Site Trust Pages Checklist
Trust pages help readers understand who runs the site, how the site handles information, what limits apply, and how corrections or legal/privacy concerns can be raised.
Core trust pages
| Page | Purpose |
|---|---|
| About | Explains who publishes the site and what the site is for. |
| Contact | Provides an appropriate route for corrections, legal/privacy requests, accessibility issues, or business/editorial inquiries. |
| Privacy Policy | Explains data, cookies, ads, analytics, consent, and user privacy basics. |
| Terms | Sets conditions for using the site. |
| Disclaimer | Explains educational limits and prevents the site from sounding like professional advice where it is not. |
| Editorial Standards | Explains how content is prepared, reviewed, corrected, and updated. |
| Accessibility | Explains accessibility intent and how users can report barriers. |
Author and publisher context
Author pages can help where the site uses named authors or pen names.

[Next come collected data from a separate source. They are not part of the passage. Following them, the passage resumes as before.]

- non-crystalline InGaZnO4 formed by cooling at 3 kelvin per picosecond, O atom (bonded to 2 Ga and 1 Zn; 3.29 Å from the defect) at interstitial H (charge -1; as a hydroxyl; nearest metals Ga at 2.4 Å, Ga at 2.5 Å, Zn at 2.5 Å, Ga at 2.8 Å and In at 2.8 Å): HSE06 on r2SCAN geometries (remark: such values missed their lab check; a learned potential made the glass; the structure isn't a minimum in HSE06; metals trap two of the electrons, and in HSE06 such forms are almost never as stable as charge +1; includes a lasting rearrangement of the glass) quadrupole coupling C_Q of ¹⁷O 6.12 MHz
Calculated properties

ordered Hg0.2Zn0.8Se0.8Te0.2 (Imm2, no. 44), biaxially strained by +2.4% in the (001) plane | DFT (PBE) | mean electron effective mass 0.05 m_e
Pb2ZrTiO6 (P4/mmm) | mBJ (remark: doubtful) | mean electron effective mass 0.96 m_e
Sr3ZrHfTiO9 (Amm2, no. 38), P = 20 GPa | DFT (PBEsol) | mean electron effective mass 0.52 m_e
AgAuRe2O8 (I-4) | r2SCAN meta-GGA | mean electron effective mass 0.91 m_e
BaAl2TiO6 (R32, no. 155) | PBE+U | mean electron effective mass 1.03 m_e
antiperovskite Na3OCl, biaxially strained by +2% in the (111) plane | PBEsol+D3(BJ) | mean electron effective mass 0.35 m_e
YInN2 (Cm, no. 8) | DFT (PBEsol) | mean electron effective mass 0.17 m_e
ordered Cs0.5Rb0.5BiF4 (P2/m, no. 10), biaxially strained by +1% in the (010) plane | DFT (PBEsol) (remark: doubtful) | mean electron effective mass 1.21 m_e
ordered MgSn0.5Si0.5N2 (I-4, no. 82), biaxially strained by +1% in the (001) plane | DFT (PBEsol) | mean electron effective mass 0.25 m_e
ordered In0.25Ga0.75S (P3m1, no. 156), fixed InGa3Se4 cell | rev-vdW-DF2 | mean electron effective mass 0.15 m_e
LaBi5Al2O12 (Cm) | DFT (PBE) | mean electron effective mass 0.60 m_e
LaGaIn2O6 (R3, no. 146) | r2SCAN+rVV10 | mean electron effective mass 0.27 m_e
Hf2ZrO6 (I4/mmm, no. 139), P = 4 GPa | DFT (PBEsol) | mean electron effective mass 0.87 m_e
Ga3P2As (P3m1) | PBE+D3(BJ) (remark: doubtful) | mean electron effective mass 0.10 m_e
Li2SO4 (Cmcm) | DFT (PBEsol) | mean electron effective mass 0.66 m_e
SrPbSn2O6 (Amm2, no. 38), ε_[010] = +3%, uniaxial | DFT (PBE) | mean electron effective mass 0.54 m_e
beta-quartz silicon dioxide, biaxially strained by +1% in the (11-20) plane | DFT (PBE) | mean electron effective mass 0.51 m_e; vs experiment: SiO2 (amorphous): electron mass 0.5 m_e (film, tunnelling effective mass, thermally grown thin oxide, Fowler-Nordheim tunnelling)
MgZnGe2O6 (R3), on the lattice of MgZnSn2O6 | DFT-LDA | mean electron effective mass 0.21 m_e
ordered Ba0.5Sr0.5TiO3 (Fm-3m, no. 225), ε_[111] = -4.5%, uniaxial | DFT (PBEsol) | mean electron effective mass 0.52 m_e
GeSi2O6 (C2, no. 5), ε_[001] = -1.2%, uniaxial | GLLB-SC | mean electron effective mass 0.58 m_e
ordered Zr0.5Ti0.5O2 (Pmmm, no. 47) | r2SCAN meta-GGA (remark: doubtful) | mean electron effective mass 0.96 m_e
ordered W0.5Mo0.5O2 (P-6m2, no. 187) | DFT-LDA | mean electron effective mass 0.61 m_e
MoSeTe (Pm, no. 6) | vdW-DF-C09 (remark: doubtful) | mean electron effective mass 0.64 m_e
ordered Ga0.8Al0.2N (I-4m2, no. 119), biaxially strained by +1.5% in the (100) plane | DFT (PBEsol) | mean electron effective mass 0.17 m_e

Simulation summary

Au3TaSe4 in P-43m, no. 215 / rSCAN (remark: doubtful: it includes the strain energy of another functional's geometry) / E_f: -0.36 eV atom⁻¹
CsNiC2N2Cl in I4/mmm, no. 139, Cu incorporated on the Ni sublattice (CuNi) (next to 4 C), site fraction 1/4 / DFT (r2SCAN) (remark: doubtful) / theoretical largest energy gap near the Fermi level: 1.309 eV / theoretical highest occupied to lowest unoccupied eigenvalue gap: 1.309 eV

* Ag2In2S3Te in C2: PBEsol lowest optical-branch frequency at the BZ center (negative for an imaginary mode) 27.85 cm-1
* Mg2GeO4 in I-42d: PBEsol lowest optical-branch frequency at the BZ center (negative for an imaginary mode) 100.6 cm-1, mean high-frequency relative permittivity 3.034, n_∞ (orientational average) 1.742, birefringence (n_e − n_o) -0.015; vs experiment: Mg2GeO4 (spinel, Fd-3m): refractive index = 1.768 (at 589 nm)
* NaAg3HfS4 in P-43m: r2SCAN lowest optical-branch frequency at the BZ center (negative for an imaginary mode) 28.95 cm-1
* rorisite (CaFCl) in P4/nmm, -2.4% biaxial strain in the (001) plane: HSE06 lowest optical-branch frequency at the BZ center (negative for an imaginary mode) 130.4 cm-1
* Ti4AuAsO2 in P-6m2: MACE-MPA-0 (machine-learned potential) (remark: doubtful: it relaxed to a cell whose proportions differ from the given one's by over 8%) lowest optical-branch frequency at the BZ center (negative for an imaginary mode) 56.35 cm-1
* MgZrAu in P4/nmm: HSE06 lowest optical-branch frequency at the BZ center (negative for an imaginary mode) 59.80 cm-1
* Li2SrSe2 in P-3m1: PBEsol lowest optical-branch frequency at the BZ center (negative for an imaginary mode) 101.5 cm-1, mean high-frequency relative permittivity 4.938, n_∞ (orientational average) 2.222, birefringence (n_e − n_o) -0.005
* VCr2InB4 in Pmmm: SevenNet-l3i5 (machine-learned potential) lowest optical-branch frequency at the BZ center (negative for an imaginary mode) 71.72 cm-1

Simulation summary

According to DFT-LDA, a sheet of Hf2S3Te (Pm) (1 layer) has a density of states within about 0.2 eV of the Fermi level of 0.117 states/eV per atom.
According to BEEF-vdW, a (100) film of YAu (about 11 Å thick, with Co for the outermost Au) has a density of states within about 0.2 eV of the Fermi level of 0.769 states/eV per atom, a spin polarisation near the Fermi level of -6.34 % and a largest spin moment on one atom of 1.173 μB.
At the HISS level, a 2D sheet of Zr2TiSnTe8 (No. 10) (2 layers) shows a density of states within about 0.2 eV of the Fermi level of 0.193 states/eV per atom.
According to DFT-LDA, TiVW (No. 129) has a density of states within about 0.2 eV of the Fermi level of 1.504 states/eV per atom.
At the HSE06 hybrid DFT level, the (110) surface of RuIr5 (P4/mmm) (7.6 Å film) shows a density of states within about 0.2 eV of the Fermi level of 1.018 states/eV per atom.
At the DFT (PBEsol) level, AuSb(1 1 0) (No. 225) (8.0 Å film) (remark: doubtful) shows a density of states within about 0.2 eV of the Fermi level of 0.523 states/eV per atom.
At the DFT (PBEsol) level, the (10-11) surface of BaCa2Mg2Sn2 (R-3m) (4.3 Å film) shows a density of states within about 0.2 eV of the Fermi level of 0.619 states/eV per atom.
According to r2SCAN meta-GGA, Mg2IrSi2(1 0 0) (No. 127) (15.5 Å film) has a density of states within about 0.2 eV of the Fermi level of 0.360 states/eV per atom.
According to r²SCAN+SOC, WMoPd4 (No. 123) has a density of states within about 0.2 eV of the Fermi level of 0.746 states/eV per atom.
At the DFT (PBEsol) level, CoNiZn2(1 1 0) (No. 225) (4.0 Å film) shows a density of states within about 0.2 eV of the Fermi level of 1.270 states/eV per atom, a spin polarisation near the Fermi level of -67.78 % and a largest spin moment on one atom of 1.027 μB.
At the DFT (PBEsol) level, MnAl5(10-10) (No. 182) (8.2 Å film) (remark: doubtful) shows a density of states within about 0.2 eV of the Fermi level of 0.623 states/eV per atom.
At the DFT-LDA level, TiNb2Mo3 (Cmm2) shows a density of states within about 0.2 eV of the Fermi level of 1.018 states/eV per atom.
At the DFT-LDA level, the (110) surface of ThNiSi (I41md) (4.3 Å film) shows a density of states within about 0.2 eV of the Fermi level of 0.728 states/eV per atom.
According to AM05, a thin film exposing the (001) face of CaNiIn2 (about 8 Å thick, with Al for the outermost In) (remark: doubtful) has a density of states within about 0.2 eV of the Fermi level of 0.566 states/eV per atom.
At the HISS level, a thin film exposing the (10-10) face of TaW6 (about 10 Å thick ({541} on the underlying cubic axes)) shows a density of states within about 0.2 eV of the Fermi level of 0.434 states/eV per atom.
At the WC level, Mg3HfPd4 (No. 123) shows a density of states within about 0.2 eV of the Fermi level of 0.505 states/eV per atom.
Computed values

With DFT (r2SCAN), we obtain for interstitial H in AuZnAl (space group F-43m) a lattice volume expansion due to a single hydrogen interstitial of 1.6 Å^3 and a change in total magnetic moment of the cell on adding one H atom of 0.00 μB. With hybrid DFT (HSE06), we obtain for pyrochlore La2Hf2O7 (space group Fd-3m) a net spin moment of 0.0 μB/atom. With hybrid DFT (HSE06), we obtain for SrCa2Sn2O7 (space group #36) a theoretical bandgap of 4.2 eV. With hybrid DFT (HSE06), we obtain for BSe (space group #166) a theoretical bandgap of 3.4 eV. Calculations on the (3-1-21) surface plane of Ni(NO3)2 (space group #148) with r2SCAN+U+rVV10 yield a surface energy per unit area of 0.2 J/m^2. Calculations on Y3Cu3P4 (space group #166) with DFT (r2SCAN) yield an atomic volume of 18 A^3/atom. Calculations on Zr6Ga2C3Bi2 (space group #164) with r2SCAN+rVV10 yield an atomic volume of 19 A^3/atom. With r2SCAN+rVV10, we obtain for BaZrSn (space group #129) a bulk modulus K of 34 GPa. With hybrid DFT (HSE06), we obtain for AgBe2AlO4 (space group #166) an atomic volume of 9 A^3/atom. Calculations on the (012) surface of perovskite YGaO3 (space group Pnma) with r2SCAN+rVV10 yield a surface energy per unit area of 1.8 J/m^2. With DFT (r2SCAN), we obtain for Pt7Ag9Ga2 (space group P3m1) a ρ of 13.59 g/cm^3, a formation energy ΔE_cp relative to the most competing phases of 25 meV atom⁻¹, a cohesive energy E_c of 4.16 eV per atom and a DOS at E_F of 0.36 per eV per atom. Calculations on SrCa2F6 (space group #139) with DFT (r2SCAN) yield a net spin moment of 0.0 μB/atom. With DFT (r2SCAN), we obtain for LaNi2Si2 (space group #139) a modulus of rigidity of 64 GPa and a Young's modulus of 164 GPa. Calculations on CoRh2S4 (space group C2/m) with r2SCAN+rVV10 yield a bulk modulus K of 161 GPa. Calculations on PbZrO4 (space group #88) with DFT (r2SCAN) yield an atomic volume of 12 A^3/atom. Calculations on NaRhSn2 (space group I-42d) with DFT (r2SCAN) yield a net spin moment of 0.0 μB/atom.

First-principles data

PBEsol run on PbLaZnNbO6 in R3 finished: E_f = -2.40 eV per atom
r2SCAN run on orthorhombic PtCuPS2 in Cmc21 (remark: doubtful: the gap is so narrow that the bands may be crossed or inverted) finished: theoretical direct gap Eg,dir = 0.709 eV
r2SCAN run on monoclinic ZrTi2PtSi4 in Pm, (001)-plane biaxial strain: +0.8% finished: DOS within ~0.2 eV of EF = 0.467 states/eV per atom, energy relative to the unstrained structure = 1.393 meV/atom, direction-averaged in-plane stress σip (positive for tension) = 1.772 GPa
PET-OMAD-S (machine-learned potential) run on orthorhombic Cu5AuAg2In6Sn2 in Fmm2, (010)-plane biaxial strain: +1.2% finished: energy relative to the unstrained structure = 1.367 meV/atom, direction-averaged in-plane stress σip (positive for tension) = 0.927 GPa
HSE06 run on rhombohedral PbSnZn2Te4 in R3m (remark: doubtful: it includes the strain energy of another functional's geometry) finished: E_f = -0.29 eV per atom
PBEsol run on trigonal ordered CaZnS1.5Se0.5 in P3m1 finished: E_f = -1.22 eV per atom
PBEsol run on Fe2Co3Ga in Cmmm finished: E_f = -0.14 eV per atom
PET-MAD-S 1.6 (machine-learned potential) run on monoclinic Ca2NbN3 in C2/c finished: incompressibility = 87 GPa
Computed values

## La₂Ni₄AlSi₃ in P4̄m2, tetragonal
DFT (r2SCAN) results
⟨V_Bader⟩(La): 19.9 Å^3
⟨V_Bader⟩(Ni): 16.2 Å^3
⟨V_Bader⟩(Al): 8.7 Å^3
⟨V_Bader⟩(Si): 16.8 Å^3

## Ca₂YAgAu₂In₃ in Amm2, orthorhombic
DFT (r2SCAN) results
density of states at the Fermi level: 0.62 per eV per atom

## Ba2Ru2P2N in C2/m
DFT (r2SCAN) results
interband part of Im ε(ω) at a photon energy of 0.5 eV: 37
interband part of Im ε(ω) at a photon energy of 0.75 eV: 27
interband part of Im ε(ω) at a photon energy of 1 eV: 21
interband part of Im ε(ω) at a photon energy of 1.25 eV: 19
interband part of Im ε(ω) at a photon energy of 1.5 eV: 15
interband part of Im ε(ω) at a photon energy of 2 eV: 11

## KAc(NH₂)₄ in C2/c, monoclinic
DFT (r2SCAN) results
volume: 12.8 Å^3/atom

## ordered CdSiAs₀.₅P₁.₅ in C2, monoclinic
DFT (r2SCAN) results
compression modulus: 79 GPa

## Sc₂Pd₃Si₅ in Ibam, orthorhombic
DFT (r2SCAN) results
Sc 3d projected DOS at the Fermi level (states/eV per Sc atom): 0.54
Pd 4d projected DOS at the Fermi level (states/eV per Pd atom): 0.14
Si 3p projected DOS at the Fermi level (states/eV per Si atom): 0.20

## Ca₂Au₅Si in I4mm, tetragonal
DFT (r2SCAN) results
DOS at E_F with SOC: 0.30 per eV per atom

## MgFe₆Ge₄ in R3̄m, rhombohedral
DFT (r2SCAN) results
density of states at the Fermi level: 0.35 per eV per atom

At the r2SCAN+D3(BJ)-ATM+SOC level, YBS₃ (#12) shows a hole mass (harmonic mean over directions) of 0.769 m_e. At the BLYP level, Cu6AsN (Fm-3m) (remark: doubtful) shows a hole mass (harmonic mean over directions) of 1.688 m_e. At the r2SCAN level, Zn₂GeSiN₄ (#6) (remark: doubtful) shows a hole mass (harmonic mean over directions) of 1.144 m_e. According to r2SCAN, Ag₄Ge₂Te₅S (#8) (remark: doubtful: the gap is so narrow that the bands may be inverted) has a hole mass (harmonic mean over directions) of 0.664 m_e. According to vdW-DF2, Rb₄ClBr₃ (#221) has a hole mass (harmonic mean over directions) of 1.452 m_e, a shear modulus (Hill average) of 7.48 GPa, a Young's modulus (Hill average) of 19.27 GPa, an elastic constant C11 of 37.98 GPa and an elastic constant C12 of 3.73 GPa. At the AM05 level, lead zinc cadmium oxide (Pb₂Zn₃CdO₆) (#5) shows a hole mass (harmonic mean over directions) of 0.844 m_e. At the r2SCAN level, HfTiSnO6 (P312) shows a hole mass (harmonic mean over directions) of 1.250 m_e, a highest zone-centre vibration of the computed cell of 729.0 cm⁻¹ and an energy of mixing from Ti2SnO6 and Hf2SnO6 in the P-31m structure of 12.14 meV/atom. At the SCAN+rVV10 level, PoAlGaO4 (I-4m2) shows a hole mass (harmonic mean over directions) of 1.266 m_e. According to optB88-vdW, YAgTeSe (#35) has a hole mass (harmonic mean over directions) of 0.471 m_e and an energy of mixing from YAgSe2 and YAgTe2 in the P-421m structure of 8.755 meV/atom. At the PBEsol level, scandium indium yttrium nitride (Sc₂InYN₄) (#160) (remark: doubtful) shows a hole mass (harmonic mean over directions) of 0.406 m_e. At the PBEsol level, In₃BP₄ (#25) shows a hole mass (harmonic mean over directions) of 0.141 m_e, a shear modulus (Hill average) of 39.29 GPa, a Young's modulus (Hill average) of 100.8 GPa, a Poisson's ratio (Hill average) of 0.283 and a longitudinal speed of sound in a polycrystal of 5.265 km/s. At the PBEsol level, lithium bismuth fluoride (Li₅BiF₈) (#12) (remark: doubtful: it relaxed to a cell whose proportions differ from the given one's by over 8%) shows a hole mass (harmonic mean over directions) of 3.024 m_e, a shear modulus (Hill average) of 20.46 GPa, a Young's modulus (Hill average) of 53.73 GPa, a Poisson's ratio (Hill average) of 0.313 and a longitudinal speed of sound in a polycrystal of 4.277 km/s.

Simulation summary

Crystal, Method, Interface energy [J/m2]
AlSb(110) covered by Tl, DFT (r2SCAN), 0.58
4H-SiC(000-1) covered by AuCu, DFT (r2SCAN), 1.72
HfZn2 on α-Ga2O3(0001), DFT (r2SCAN), -2.33
LaH2 on AlGaN2(10-10), DFT (r2SCAN), 0.45
"Si(110) covered by α-FeSi2, with H segregation", DFT (r2SCAN), 1.20
InAlAs2(001) covered by Ti3Rh5, DFT (r2SCAN), 0.75
GaN(10-10) covered by Mo3Os, DFT (r2SCAN), 2.10
AlAs(001) covered by VNi2Ga, DFT (r2SCAN), 0.58
diamond(001) covered by RhBi2, DFT (r2SCAN), 4.65
diamond(111) covered by WNi4, DFT (r2SCAN), 3.31
"Si(001) covered by NiSi2, with Au segregation", DFT (r2SCAN), 0.70
ZnO(10-10) covered by HfRh3, DFT (r2SCAN), 0.69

Computed values

crystal & space group & system & theory & result \\
\hline
CdAsP & C2, no. 5 & at 2 GPa & r2SCAN & lattice constant a 7.367 Å; lattice constant b 5.607 Å; lattice constant c 6.298 Å; density 5.843 g/cm³; mean distance to the nearest neighbour 2.481 Å; shortest distance from Cd to its first shell of neighbours 2.819 Å \\
Ni$_{3}$Pt$_{4}$Mo & I4/mmm, no. 139 & at 6 GPa & PBEsol & lattice constant a 3.786 Å; lattice constant c 14.58 Å; density 16.73 g/cm³; mean distance to the nearest neighbour 2.604 Å \\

They should not invent credentials or imply professional licensing that does not exist.
Do not overstate trust
A trust page should make the site clearer, not make unsupported claims. Avoid fake endorsements, fake awards, fake review counts, or statements that imply official status with Google, Bing, AdSense, or other platforms.
Important limitation
This guide is a practical publishing checklist. It does not guarantee indexing, ranking, AdSense approval, legal compliance, accessibility certification, or security. Always confirm current requirements in the relevant official tools and policy pages.